TEXT SECTION -
>>>>
The reason is because the U.S. government is now infinitely more powerful than it was in 1849, and it will have no compunction about pulverizing any man who gets in its way. I marvel at how We the People went from protesting customs and sales taxes levied on various goods in 1775 to surrendering a third of our annual income to an apparatus of centralized power run by people who should probably be in an insane asylum.
This state of affairs touches on what strikes me as one of the strangest features of being human and therefore a highly social being that lives in groups and polities. We as individuals and as a nation often don’t realize that we are being abused because we grow accustomed to it.
For unfortunate children, the abuse begins at home, and they may carry the internal working model of abuse into their other relationships. For a nation of people, the abuse begins when their government is taken over a small group of men who use the government to pursue schemes that are harmful to the broader populace. From being subjected to manipulation, intimidation, and propaganda, the people grow accustomed to being abused, and over time abuse is normalized.
When I went to college in Boston in the early nineties I occasionally went for a stroll around Walden Pond and thought about Thoreau, who died of tuberculosis at the age of forty-four. At that time in my life, it seemed to me that our country was so free. I felt so free. I therefore didn’t really understand Thoreau.
Now I believe I understand him, and it inspires me to make a pilgrimage to Walden to pay my respects to the spirit of one of our great American thinkers and writers. It reminds me of T.S. Eliot’s famous verse.
And the end of all our exploring
Will be to arrive where we started
And know the place for the first time.
<<<<
According to the text about Thoreau and government power, around which pond did the narrator occasionally stroll while at college in Boston?

AVAILABLE DATA -
>>>>
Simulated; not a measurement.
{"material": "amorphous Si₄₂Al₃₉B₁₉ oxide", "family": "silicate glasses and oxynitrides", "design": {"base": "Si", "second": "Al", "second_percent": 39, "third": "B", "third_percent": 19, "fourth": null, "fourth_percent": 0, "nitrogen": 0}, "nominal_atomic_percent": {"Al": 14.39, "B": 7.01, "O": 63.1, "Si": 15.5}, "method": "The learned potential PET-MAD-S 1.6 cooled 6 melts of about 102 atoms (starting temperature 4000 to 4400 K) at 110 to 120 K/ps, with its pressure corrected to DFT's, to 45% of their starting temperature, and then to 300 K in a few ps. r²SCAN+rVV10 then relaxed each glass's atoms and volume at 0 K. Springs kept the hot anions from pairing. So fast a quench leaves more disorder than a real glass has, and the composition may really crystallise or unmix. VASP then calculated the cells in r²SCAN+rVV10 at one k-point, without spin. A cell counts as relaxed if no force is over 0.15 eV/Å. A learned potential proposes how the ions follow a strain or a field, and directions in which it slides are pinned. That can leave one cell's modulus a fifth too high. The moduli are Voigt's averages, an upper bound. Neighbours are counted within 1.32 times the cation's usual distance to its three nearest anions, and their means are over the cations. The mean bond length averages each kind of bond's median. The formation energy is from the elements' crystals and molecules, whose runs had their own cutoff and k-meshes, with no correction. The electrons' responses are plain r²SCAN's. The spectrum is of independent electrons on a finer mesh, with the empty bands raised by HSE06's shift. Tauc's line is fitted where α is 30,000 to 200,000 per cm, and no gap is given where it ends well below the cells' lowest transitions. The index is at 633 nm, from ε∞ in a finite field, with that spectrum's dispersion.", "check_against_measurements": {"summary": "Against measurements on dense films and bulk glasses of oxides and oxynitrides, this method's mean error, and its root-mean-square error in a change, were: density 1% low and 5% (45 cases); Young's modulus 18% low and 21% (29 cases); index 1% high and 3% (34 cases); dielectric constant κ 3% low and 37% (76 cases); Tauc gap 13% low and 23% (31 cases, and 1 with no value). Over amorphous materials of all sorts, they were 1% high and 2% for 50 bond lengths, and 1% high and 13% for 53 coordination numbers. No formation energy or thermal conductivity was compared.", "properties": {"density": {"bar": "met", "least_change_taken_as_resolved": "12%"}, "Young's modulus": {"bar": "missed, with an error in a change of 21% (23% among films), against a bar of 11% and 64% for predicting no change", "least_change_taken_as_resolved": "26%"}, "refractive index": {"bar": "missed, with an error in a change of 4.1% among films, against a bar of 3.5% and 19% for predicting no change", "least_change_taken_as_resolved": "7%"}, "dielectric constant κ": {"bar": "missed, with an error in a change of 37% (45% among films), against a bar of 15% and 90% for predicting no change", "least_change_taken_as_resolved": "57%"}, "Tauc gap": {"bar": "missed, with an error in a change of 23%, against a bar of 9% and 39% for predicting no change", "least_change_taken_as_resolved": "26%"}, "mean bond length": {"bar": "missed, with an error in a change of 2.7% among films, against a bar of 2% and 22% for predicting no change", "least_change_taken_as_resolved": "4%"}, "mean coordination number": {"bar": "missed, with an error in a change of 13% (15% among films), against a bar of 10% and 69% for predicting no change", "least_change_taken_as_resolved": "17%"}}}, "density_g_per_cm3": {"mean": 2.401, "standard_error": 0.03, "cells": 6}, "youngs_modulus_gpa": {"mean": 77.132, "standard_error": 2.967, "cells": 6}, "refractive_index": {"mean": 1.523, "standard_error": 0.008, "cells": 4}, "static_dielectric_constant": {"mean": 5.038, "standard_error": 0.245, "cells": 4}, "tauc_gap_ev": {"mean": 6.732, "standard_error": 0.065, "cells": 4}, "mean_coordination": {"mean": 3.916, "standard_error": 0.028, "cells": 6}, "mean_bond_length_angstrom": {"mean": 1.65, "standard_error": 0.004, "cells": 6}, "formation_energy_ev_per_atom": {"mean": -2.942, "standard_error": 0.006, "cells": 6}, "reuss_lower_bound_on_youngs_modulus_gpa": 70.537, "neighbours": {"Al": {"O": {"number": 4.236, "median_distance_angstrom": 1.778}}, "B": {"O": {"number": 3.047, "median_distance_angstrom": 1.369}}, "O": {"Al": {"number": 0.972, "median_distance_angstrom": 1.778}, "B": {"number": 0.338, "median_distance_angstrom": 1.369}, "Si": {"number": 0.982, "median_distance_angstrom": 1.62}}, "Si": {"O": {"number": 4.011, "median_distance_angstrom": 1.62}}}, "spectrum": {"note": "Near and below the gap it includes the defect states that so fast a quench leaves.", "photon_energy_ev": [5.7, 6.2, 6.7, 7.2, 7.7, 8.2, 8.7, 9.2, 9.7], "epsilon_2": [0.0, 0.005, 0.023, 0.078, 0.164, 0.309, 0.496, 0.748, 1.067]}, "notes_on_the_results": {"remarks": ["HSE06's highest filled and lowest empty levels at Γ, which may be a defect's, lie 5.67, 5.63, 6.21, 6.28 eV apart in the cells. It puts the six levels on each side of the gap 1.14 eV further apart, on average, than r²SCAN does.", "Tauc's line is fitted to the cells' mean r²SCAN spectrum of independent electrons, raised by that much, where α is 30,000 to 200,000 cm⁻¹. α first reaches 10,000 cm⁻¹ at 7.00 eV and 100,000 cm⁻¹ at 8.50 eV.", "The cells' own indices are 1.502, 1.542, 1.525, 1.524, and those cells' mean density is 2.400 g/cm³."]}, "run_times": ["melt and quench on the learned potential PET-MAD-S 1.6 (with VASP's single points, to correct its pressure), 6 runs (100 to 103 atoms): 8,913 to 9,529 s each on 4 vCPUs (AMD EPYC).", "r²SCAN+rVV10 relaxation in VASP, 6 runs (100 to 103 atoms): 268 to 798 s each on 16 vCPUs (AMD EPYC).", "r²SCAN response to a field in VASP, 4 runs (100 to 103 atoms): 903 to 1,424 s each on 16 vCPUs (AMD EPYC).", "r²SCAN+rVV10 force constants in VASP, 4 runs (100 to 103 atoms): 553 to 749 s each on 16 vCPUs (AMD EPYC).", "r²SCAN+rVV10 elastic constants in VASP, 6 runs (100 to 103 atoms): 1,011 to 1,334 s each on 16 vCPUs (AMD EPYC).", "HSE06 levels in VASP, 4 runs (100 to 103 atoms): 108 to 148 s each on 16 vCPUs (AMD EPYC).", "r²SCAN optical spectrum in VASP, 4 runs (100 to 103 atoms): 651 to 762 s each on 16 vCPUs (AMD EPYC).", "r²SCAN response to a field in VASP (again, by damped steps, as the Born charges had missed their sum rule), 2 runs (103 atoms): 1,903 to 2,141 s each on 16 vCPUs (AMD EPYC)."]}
<<<<
>>>>
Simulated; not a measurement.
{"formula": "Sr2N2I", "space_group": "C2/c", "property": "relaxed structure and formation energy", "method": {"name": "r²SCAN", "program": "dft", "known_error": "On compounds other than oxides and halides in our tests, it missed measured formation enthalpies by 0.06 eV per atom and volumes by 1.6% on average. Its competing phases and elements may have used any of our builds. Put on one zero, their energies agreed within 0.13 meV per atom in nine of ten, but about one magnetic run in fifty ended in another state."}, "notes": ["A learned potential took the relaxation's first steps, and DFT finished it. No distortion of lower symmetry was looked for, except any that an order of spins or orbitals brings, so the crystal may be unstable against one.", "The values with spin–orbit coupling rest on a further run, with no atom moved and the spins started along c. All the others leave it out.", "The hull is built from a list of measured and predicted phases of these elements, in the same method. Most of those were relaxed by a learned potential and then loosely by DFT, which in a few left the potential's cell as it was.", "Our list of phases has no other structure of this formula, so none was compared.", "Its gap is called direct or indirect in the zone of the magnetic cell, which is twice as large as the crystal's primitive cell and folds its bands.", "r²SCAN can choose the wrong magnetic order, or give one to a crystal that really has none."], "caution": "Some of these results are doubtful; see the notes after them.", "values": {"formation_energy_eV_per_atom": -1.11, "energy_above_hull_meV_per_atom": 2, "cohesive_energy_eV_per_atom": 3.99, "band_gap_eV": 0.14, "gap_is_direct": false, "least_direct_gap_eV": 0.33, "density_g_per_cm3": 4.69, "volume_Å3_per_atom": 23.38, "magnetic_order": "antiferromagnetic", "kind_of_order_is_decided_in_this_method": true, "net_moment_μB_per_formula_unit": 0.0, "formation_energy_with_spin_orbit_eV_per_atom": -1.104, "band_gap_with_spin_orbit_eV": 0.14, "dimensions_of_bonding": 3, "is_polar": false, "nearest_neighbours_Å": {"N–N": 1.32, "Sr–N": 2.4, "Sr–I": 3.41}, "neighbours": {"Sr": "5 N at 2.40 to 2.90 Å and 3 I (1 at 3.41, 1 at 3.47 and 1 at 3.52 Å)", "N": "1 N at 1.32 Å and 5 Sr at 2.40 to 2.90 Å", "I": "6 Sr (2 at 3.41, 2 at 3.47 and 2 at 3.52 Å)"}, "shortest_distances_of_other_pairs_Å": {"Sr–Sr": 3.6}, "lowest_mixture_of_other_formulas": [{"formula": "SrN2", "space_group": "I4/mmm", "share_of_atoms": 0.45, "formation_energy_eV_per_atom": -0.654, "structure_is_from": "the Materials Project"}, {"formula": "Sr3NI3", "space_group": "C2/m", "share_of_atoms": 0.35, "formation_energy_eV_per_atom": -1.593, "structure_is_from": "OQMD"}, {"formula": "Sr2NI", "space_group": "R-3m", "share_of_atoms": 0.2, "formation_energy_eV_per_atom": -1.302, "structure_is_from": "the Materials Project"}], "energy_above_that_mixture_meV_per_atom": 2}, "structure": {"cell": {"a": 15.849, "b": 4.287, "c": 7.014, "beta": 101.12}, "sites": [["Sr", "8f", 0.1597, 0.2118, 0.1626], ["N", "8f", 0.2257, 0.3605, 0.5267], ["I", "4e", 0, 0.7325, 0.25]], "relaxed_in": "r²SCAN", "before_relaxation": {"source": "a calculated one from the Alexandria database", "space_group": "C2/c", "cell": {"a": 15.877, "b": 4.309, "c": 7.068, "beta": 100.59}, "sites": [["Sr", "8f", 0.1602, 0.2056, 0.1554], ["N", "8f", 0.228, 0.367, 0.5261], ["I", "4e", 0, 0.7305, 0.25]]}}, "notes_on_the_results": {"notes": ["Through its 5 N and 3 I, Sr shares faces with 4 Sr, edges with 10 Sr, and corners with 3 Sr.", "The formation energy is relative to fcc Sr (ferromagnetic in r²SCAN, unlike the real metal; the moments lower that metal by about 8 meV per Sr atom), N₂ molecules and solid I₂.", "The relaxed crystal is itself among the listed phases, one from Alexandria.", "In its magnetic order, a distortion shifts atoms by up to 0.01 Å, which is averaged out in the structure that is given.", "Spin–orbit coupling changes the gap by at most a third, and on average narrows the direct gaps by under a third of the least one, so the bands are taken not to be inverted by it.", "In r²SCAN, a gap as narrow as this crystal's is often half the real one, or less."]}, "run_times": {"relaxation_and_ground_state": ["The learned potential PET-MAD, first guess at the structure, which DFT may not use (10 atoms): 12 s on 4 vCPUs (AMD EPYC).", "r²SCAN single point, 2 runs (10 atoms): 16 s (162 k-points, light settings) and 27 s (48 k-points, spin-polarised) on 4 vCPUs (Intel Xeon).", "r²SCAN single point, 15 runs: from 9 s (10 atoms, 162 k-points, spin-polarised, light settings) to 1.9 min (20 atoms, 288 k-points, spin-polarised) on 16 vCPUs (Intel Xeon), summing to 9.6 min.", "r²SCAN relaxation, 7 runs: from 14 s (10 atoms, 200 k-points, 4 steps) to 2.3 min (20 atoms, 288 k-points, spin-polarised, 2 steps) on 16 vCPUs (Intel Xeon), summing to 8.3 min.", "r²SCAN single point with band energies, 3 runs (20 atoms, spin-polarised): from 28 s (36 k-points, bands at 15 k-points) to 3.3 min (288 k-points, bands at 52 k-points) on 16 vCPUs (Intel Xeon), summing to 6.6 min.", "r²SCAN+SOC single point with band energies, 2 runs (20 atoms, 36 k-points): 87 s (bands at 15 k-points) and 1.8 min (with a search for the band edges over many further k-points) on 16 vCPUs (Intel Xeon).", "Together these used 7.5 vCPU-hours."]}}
<<<<
TASK ANSWER - Walden Pond